Reason to Love Toronto: because there’s a new crop of old-fashioned food shops in Kensington
A decade after “locavore” and “foodie” entered the lexicon, Toronto has reached a fever pitch of $10 jams infused with Prince Edward County lavender, blood orange ales brewed on Ossington and heritage capons slow-smoked over Muskoka cherry wood. “Small,” “slow” and “by hand” are now the ultimate points of pride. Along with your quaintly packaged $9 chutney, you’re also buying the good karma associated with supporting local craftspeople and fostering the dream of simpler times.
The epicentre of it all is Kensington Market, where for decades the only hand-crafted goods have been Bob Marley beanies and bongs. In the span of a year, the area has returned to its roots, becoming a village of food artisans. Sanagan’s Meat Locker, the ethical butcher, became so popular that its owner, Peter Sanagan, moved a few doors down the street into a 5,000-square-foot storefront that’s a microcosm of modern carnivore culture. The walls are lined with barn board, and the young staff wear Ts printed with cleavers and offer samples of water buffalo yogurt or house-made mint-and-beef-tongue terrine. Lineups form at the sandwich bar for slow-roasted bo ssäm buns.
In the space Sanagan left behind, there’s now Hooked, Kensington Market’s first sustainable fishmonger, staffed by beautifully be-toqued 20-somethings who can eyeball the perfect halibut cheek portion for a six-person taco night.
In Kensington’s urban fantasy of independent butchers and bakers, no store radiates contemporary quaintness quite like Thomas Lavers Cannery and Delicatessen. A pig-tailed young staffer, posed in the front window like a culinary mannequin, seals roasted beet and blue cheese ravioli with her thumbs. Inside, the small shop is a reverential imitation of a New York Prohibition-era deli, complete with subway tiles and a decorative vintage meat scale. The owners, two restaurant industry veterans named Bryan Lavers and Tye Thomas, are mascots for the artisanal movement with their beards, tattooed arms and striped aprons. They pour keg-conditioned root beer into environmentally friendly cornstarch cups, or slice their house-smoked vegan pastrami for Reuben sandwiches. One wall is devoted to preserves made in the back kitchen, and arranged like a Pantone spectrum of wild blueberry jams and rhubarb-raisin relishes.
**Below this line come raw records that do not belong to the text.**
Relaxed structures: Ia-3 Sc2O3(110) on P42/nmc HfO2(100)

1 cell of Sc2O3(110) on 4 of HfO2(100), with [1-1-1] along [021]; the film is strained by +4.7% and +2.4% in the plane and −2.4% along its normal. The learned potential PET-MAD placed the film on the substrate, for up to three pairs of terminations. DFT then relaxed up to 6 Å on each side of the interface, with the rest of the substrate held and the rest of the film rigid, and the same atoms of each slab alone.

The interface (44 Hf, 160 O and 48 Sc atoms), relaxed in r2SCAN+rVV10:
252
Lattice="7.1284 5.1523 0 -7.1284 5.1523 0 0 0 51.84" pbc="T T F"
O -1.783 3.343 6.732
O 1.781 3.343 6.732
O -5.346 6.063 6.667
O -1.782 6.063 6.667
O 1.782 6.063 6.667
O 5.346 6.063 6.667
O -1.783 8.495 6.732
O 1.781 8.495 6.732
Hf -0.001 2.046 7.007
Hf -3.565 7.199 7.007
Hf -0.001 7.199 7.007
Hf 3.564 7.199 7.007
Hf -5.346 4.676 8.272
Hf -1.782 4.676 8.272
Hf 1.782 4.676 8.272
Hf 5.347 4.676 8.272
O 0.001 0.693 8.519
O -3.563 5.846 8.519
O 0.001 5.846 8.519
O 3.565 5.846 8.519
O -3.565 3.313 8.566
O -0.001 3.313 8.566
O 3.563 3.313 8.566
O -0.001 8.465 8.566
O -5.348 4.135 10.332
O -1.784 4.135 10.332
O 1.78 4.135 10.332
O 5.345 4.135 10.332
O -1.782 1.568 10.488
O 1.783 1.568 10.488
Hf 0.002 2.522 10.498
O -1.782 6.72 10.488
O 1.783 6.72 10.488
Hf -3.562 7.675 10.498
Hf 0.002 7.675 10.498
Hf 3.566 7.675 10.498
O 0 1.038 12.172
O -3.564 3.615 12.172
O 0 3.615 12.172
O 3.564 3.615 12.172
Hf -5.346 5.152 12.172
Hf -1.782 5.152 12.172
Hf 1.782 5.152 12.172
Hf 5.346 5.152 12.172
O -3.564 6.191 12.172
O 0 6.191 12.172
O 3.564 6.191 12.172
O 0 8.767 12.172
O -1.782 1.538 13.954
O 1.782 1.538 13.954
Hf -3.564 2.576 13.954
Hf 0 2.576 13.954
Hf 3.564 2.576 13.954
O -5.346 4.114 13.954
O -1.782 4.114 13.954
O 1.782 4.114 13.954
O 5.346 4.114 13.954
O -1.782 6.69 13.954
O 1.782 6.69 13.954
Hf 0 7.729 13.954
O 0 1.038 15.736
O -3.564 3.615 15.736
O 0 3.615 15.736
O 3.564 3.615 15.736
Hf -5.346 5.152 15.736
Hf -1.782 5.152 15.736
Hf 1.782 5.152 15.736
Hf 5.346 5.152 15.736
O -3.564 6.191 15.736
O 0 6.191 15.736
O 3.564 6.191 15.736
O 0 8.767 15.736
O -1.782 1.538 17.518
O 1.782 1.538 17.518
Hf -3.564 2.576 17.518
Hf 0 2.576 17.518
Hf 3.564 2.576 17.518
O -5.346 4.114 17.518
O -1.782 4.114 17.518
O 1.782 4.114 17.518
O 5.346 4.114 17.518
O -1.782 6.69 17.518
O 1.782 6.69 17.518
Hf 0 7.729 17.518
O 0 1.038 19.3
O -3.564 3.615 19.3
O 0 3.615 19.3
O 3.564 3.615 19.3
Hf -5.346 5.152 19.3
Hf -1.782 5.152 19.3
Hf 1.782 5.152 19.3
Hf 5.346 5.152 19.3
O -3.564 6.191 19.3
O 0 6.191 19.3
O 3.564 6.191 19.3
O 0 8.767 19.3
Hf -0.06 7.769 21.046
O 1.782 1.53 21.097
O -1.701 1.561 21.116
Hf 0.044 2.581 21.075
O -5.293 4.139 21.099
O -1.923 4.131 21.106
O 1.823 4.094 21.105
O 5.404 4.138 21.05
O -1.781 6.675 21.094
O 1.685 6.716 21.09
Hf -3.559 7.715 21.078
Hf 3.563 7.699 21.134
O 3.564 6.024 22.514
O -0.123 3.632 22.813
Hf 1.737 5.251 22.833
O 0.053 8.762 22.82
O 3.864 3.557 22.873
Hf -5.366 5.041 22.944
Hf -1.861 5.054 22.925
Hf 5.38 5.168 22.897
O -3.609 6.162 22.914
O -3.664 3.556 22.994
O 0.089 1.062 23.052
O -0.126 6.207 23.061
O 1.797 4.009 24.418
O -1.995 1.519 24.513
O 1.918 6.63 24.524
Hf 3.561 2.66 24.599
Hf -0.018 7.624 24.615
Hf -0.048 2.604 24.652
O -1.76 4.013 24.707
O -1.463 9.229 24.772
O 1.92 1.514 24.927
O -1.925 6.635 24.947
O 1.542 9.149 24.851
Hf -3.61 2.848 24.96
Sc 1.804 5.19 26.232
O 3.494 3.839 26.294
O 0.152 3.931 26.273
Sc 5.139 5.359 26.261
O -0.199 1.273 26.489
O -3.527 4.36 26.455
Sc -1.539 5.205 26.53
Sc -5.43 5.317 26.482
O 0.184 6.695 26.55
O 3.521 6.716 26.654
Sc 0.283 2.755 27.967
O 5.464 4.268 27.982
O 1.454 8.986 27.957
O -5.037 6.646 28.088
Sc 3.592 3.042 28.191
Sc -3.602 3.108 28.165
O -2.102 6.639 28.172
O -1.562 3.842 28.277
O 1.762 4.267 28.289
Sc -0.274 7.827 28.329
O 3.669 6.641 29.488
O -0.199 1.523 29.58
Sc -5.648 5.247 29.603
O 0.161 6.276 29.723
Sc -1.787 5.292 29.785
Sc 5.354 5.27 29.838
O -3.763 4.273 29.898
Sc 2.052 5.303 30.038
O 3.763 3.891 30.093
O -0.122 9.059 30.138
Sc -3.309 2.7 31.269
O -5.292 6.308 31.326
O -2.06 6.726 31.324
O -1.473 3.918 31.433
Sc -0.012 2.353 31.504
Sc -0.01 7.471 31.503
O 1.451 3.924 31.573
Sc 3.288 2.701 31.735
O 5.277 6.311 31.679
O 2.038 6.725 31.682
O -3.757 3.879 32.949
O 0.1 9.072 32.89
Sc -2.066 5.298 32.963
O 3.722 4.277 33.126
Sc -5.357 5.28 33.201
Sc 1.774 5.28 33.203
O -0.181 6.283 33.279
Sc 5.611 5.261 33.44
O 0.17 1.528 33.453
O -3.686 6.64 33.512
O 1.505 3.832 34.72
O -1.735 4.249 34.724
Sc 0.257 7.859 34.666
O 2.094 6.636 34.83
Sc -3.573 3.055 34.9
Sc 3.553 3.086 34.9
O 5.018 6.642 34.971
Sc -0.278 2.704 35.133
O -5.419 4.25 35.076
O -1.526 8.985 35.079
O -3.461 6.636 36.287
O -0.192 6.685 36.347
Sc 1.499 5.26 36.359
O 0.163 1.129 36.521
Sc -1.79 5.28 36.597
Sc 5.337 5.277 36.599
O 3.379 4.275 36.676
O -3.39 3.872 36.849
Sc -5.081 5.298 36.838
O -0.123 3.922 36.908
O -2.059 1.573 38.117
O 1.837 6.308 38.119
Sc -3.309 7.853 38.062
O -1.473 9.07 38.226
Sc -0.01 2.319 38.296
Sc -0.012 7.505 38.297
O 1.451 9.076 38.366
O 2.038 1.573 38.475
O -1.852 6.311 38.472
Sc 3.288 7.853 38.528
O 0.1 3.92 39.683
O 3.372 3.879 39.742
Sc 5.062 5.298 39.756
O -3.406 4.277 39.919
Sc -5.354 5.28 39.996
Sc 1.771 5.28 39.994
O -0.181 1.13 40.072
Sc -1.518 5.261 40.233
O 0.17 6.68 40.246
O 3.442 6.64 40.306
Sc 0.258 2.722 41.427
O 5.436 4.211 41.486
O 1.484 8.972 41.493
Sc 3.558 3.037 41.629
O -5.01 6.63 41.608
Sc -3.553 3.09 41.66
O -2.124 6.637 41.736
O -1.535 3.829 41.84
O 1.71 4.252 41.865
Sc -0.314 7.839 41.854
O -0.194 1.448 43.017
Sc -5.603 5.208 43.136
O 3.721 6.582 43.05
O 0.119 6.215 43.288
O -3.761 4.234 43.44
Sc 5.356 5.237 43.422
Sc -1.865 5.213 43.502
O 3.752 3.835 43.576
Sc 2.014 5.24 43.714
O -0.101 9.015 43.758
Sc -3.23 2.517 44.727
Sc -0.055 2.333 44.834
O -1.482 3.74 44.788
O -5.303 6.307 44.822
Sc 0.005 7.375 44.869
Sc 3.189 2.533 44.99
O 1.523 3.778 45.018
O -2.023 6.814 44.966
O 1.973 6.943 45.139
O 5.377 6.281 45.179

The strained slab of Ia-3 Sc2O3(110) alone (72 O and 48 Sc atoms), relaxed in r2SCAN+rVV10:
120
Lattice="7.1284 5.1523 0 -7.1284 5.1523 0 0 0 32" pbc="T T F"
O 0.152 3.988 6.496
O 3.471 3.973 6.577
O -0.161 0.946 6.775
O -3.413 4.66 6.752
Sc 4.966 5.348 6.777
Sc 1.743 5.184 6.925
Sc -5.331 5.291 6.93
Sc -1.421 5.182 7.082
O 0.207 6.561 7.114
O 3.514 6.629 7.067
Sc 0.214 2.627 8.045
O 1.515 8.991 8.219
Sc -3.567 3.111 8.311
O 5.413 4.229 8.344
O -5.052 6.636 8.341
Sc 3.592 3.048 8.429
O -1.522 3.805 8.583
O -2.095 6.642 8.562
O 1.72 4.18 8.662
Sc -0.267 7.77 8.652
O 3.682 6.64 9.813
O -0.194 1.508 9.868
Sc -5.653 5.236 9.943
O 0.167 6.251 10.083
O -3.746 4.268 10.184
Sc -1.81 5.272 10.151
Sc 5.342 5.281 10.178
O 3.753 3.881 10.409
Sc 2.061 5.292 10.387
O -0.071 9.057 10.449
Sc -3.306 2.698 11.585
O -5.288 6.306 11.642
O -2.056 6.724 11.639
O -1.47 3.916 11.748
Sc -0.009 2.351 11.819
Sc -0.006 7.469 11.819
O 1.455 3.921 11.889
O 5.28 6.309 11.995
O 2.042 6.723 11.998
Sc 3.291 2.699 12.051
O 0.104 9.07 13.206
O -3.753 3.877 13.264
Sc -2.063 5.296 13.278
O 3.726 4.275 13.442
Sc -5.354 5.278 13.517
Sc 1.777 5.278 13.518
O -0.177 6.281 13.595
O 0.174 1.526 13.768
Sc 5.614 5.259 13.756
O -3.683 6.638 13.828
O 1.509 3.83 15.036
O -1.731 4.247 15.039
Sc 0.26 7.857 14.981
O 2.097 6.633 15.145
Sc -3.57 3.053 15.216
Sc 3.557 3.084 15.215
O 5.022 6.639 15.286
Sc -0.275 2.702 15.449
O -5.416 4.248 15.392
O -1.523 8.983 15.394
O -3.458 6.634 16.603
Sc 1.503 5.258 16.674
O -0.189 6.683 16.662
O 0.166 1.126 16.837
Sc -1.787 5.277 16.913
Sc 5.34 5.275 16.915
O 3.382 4.273 16.992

When the pair talk pickling and preserving, it’s about reviving a dying art. But, judging by the proliferation of similar food shops, competition is a more imminent threat than extinction. Wandering the market or any of the city’s many foodie strips, it’s hard to believe made-in-Toronto food once meant Maple Leaf bologna and Weston’s sliced bread. We’re a city spoiled with fresh, healthy, delicious food, and the creative people who make it—by hand.
Sanagan’s Meat Locker
176 Baldwin St., 416-593-9747
Peter Sanagan (above) opened his first sustainable butcher shop in 2009 in a closet-sized space. The place was so popular that, in 2012, he moved his team of meat-loving hipsters (the staff sport toques and cleaver-emblazoned Ts) a few doors west into the 5,000-square-foot deli where European Quality Meats and Sausages had operated for 50 years.
Thomas Lavers Cannery and Delicatessen
193 Baldwin St., 647-351-1959
Last December, Bryan Lavers (left), a former cook at Grace, partnered with Tye Thomas, who owns Ronnie’s Local 069 on Nassau, to open an old-school deli. The room is modelled on black and white photos of classic New York bars, and Lavers cures his own meats, cans things like wild blueberry jam and dill pickles in the summer, and hand-cranks fresh pasta daily for the after-work crowd.
206 Baldwin St., 647-925-1835
Kensington’s fishmonger row lacked a sustainable, ethical, ultra-virtuous option until last October, when Dan and Kristin Donovan, owners of Hooked in Leslieville, opened another location in the tiny space left behind by the original Sanagan’s. The fish is pristine and pricey, the pickles house-made.
240 Augusta Ave., 647-748-4488
In January, Roberto Iglicki and Juan Hernandez, a pair of Venezuelan expats, opened a Montreal-style bagel shop scattered with nods to Kensington’s history as Toronto’s Jewish market. When installing a 20,000-pound wood-burning oven (manned by baker Khuram Shahzad) they discovered the space once housed a clothing factory—its signage (right) buried behind layers of drywall.